NL+ES: Access All Areas began in 1976 as the Rainbow drama group in Hoxton Hall and was one of the first drama groups for learning disabled people in the UK. In 2009, Nick took over as director, rebranded the company, and worked to create training and professional opportunities for learning disabled artists to create their own work and push the industry to be more inclusive.

We began the award winning Performance Making Diploma at the Royal Central School of Speech And Drama in 2014, and now have a cutting edge training ground to bring forth emerging artists into our professional company of artists. The artists create their own work, drawing on autobiographical experiences and creating new forms and aesthetics.

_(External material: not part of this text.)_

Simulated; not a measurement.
{"formula": "SrMnP", "space_group": "P4/nmm", "property": "band gap", "method": {"name": "HSE06, without phonons or spin–orbit coupling", "program": "dft", "known_error": "In our tests HSE06 closed several narrow gaps, of up to 0.3 eV, and an optical one of 0.75 eV. A zero can also be false where the real crystal has a lower symmetry."}, "notes": ["The run keeps the crystal's symmetry, so it could miss a gap that needs orbitals or charges to order.", "The remaining notes are on the crystal's structure and ground state.", "r²SCAN+rVV10 can give a metal moments that are too large, or that the real one lacks, and can choose the wrong order.", "r²SCAN's large moments on Mn made several metals' volumes over 5% too large in our tests."], "structure": {"origin_choice": 2, "cell": {"a": 3.955, "c": 9.328}, "sites": [["Sr", "2c", 0.25, 0.25, 0.3102], ["Mn", "2a", 0.75, 0.25, 0], ["P", "2c", 0.25, 0.25, 0.849]], "relaxed_in": "r²SCAN+rVV10", "starting_structure": "a calculated one from the Alexandria database"}, "values": {"band_gap_eV": 0.0}, "ground_state": {"method": "r²SCAN+rVV10", "program": "dft", "energy_above_hull_meV_per_atom": 80, "band_gap_eV": 0.0, "magnetic_order": "antiferromagnetic"}, "notes_on_the_results": {"notes": ["The valence and conduction bands overlap, by at least 0.40 eV."]}, "run_times": {"this_property": ["HSE06 single point with band energies (6 atoms, 147 k-points, bands at 10 k-points, spin-polarised): 67 s on 16 vCPUs (Intel Xeon).", "HSE06 single point (6 atoms, 147 k-points, spin-polarised): 41 s on 16 vCPUs (Intel Xeon).", "Together these used 29 vCPU-minutes."]}}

We also have a casting agency and offer consultancy to mainstream theatre and television. To complement the work, we have a dynamic Take Part programme too, reaching on average 500 people annually with an eclectic mix of workshops to provide all people with learning disabilities the opportunity to be creative irrespective of perceived ability.

CM: What ambitions and plans does the company have for the future?
NL+ES: Emma is currently a trainee director on the Transforming Leadership programme and they are currently also working on developing a new version of a previous work, ‘#Binariesbegone’. This will be Emma’s first non co-directed piece.

Our associate company, Not Your Circus Dog, will be performing in Duckie’s ‘Princess Promenade’ piece in Vauxhall in September. It’s inspired by the Molly houses of the 1700s and explores the freedom to be queer.

We want to continue to work collaboratively with Access All Areas artists and other theatre and television companies to push boundaries and disrupt normative working methods and forms.

CM: What’s coming up next after this?
NL+ES: We hope to bring back ‘Unreal City’ and we also aim to tour ‘Not F**king Sorry’ with Not Your Circus Dog. Both shows were either cut short or cancelled due to the lockdown.

There are other shows in the pipeline but we have to keep quiet for now!

Also, the nine Transforming Leaders across directing, digital influencing and chairs of trustees are going from strength to strength and we’re so excited to see what they’ll be up to next.

‘The Interrogation’ is on as part of The Greenwich and Docklands International Festival on 29 Aug, and returns to London from 28 Sep-3 Oct with simultaneous runs at Battersea Arts Centre and Rich Mix. It also calls at The Marlowe in Canterbury, The Lowry in Salford, and at Bristol’s Tobacco Factory Theatres in September.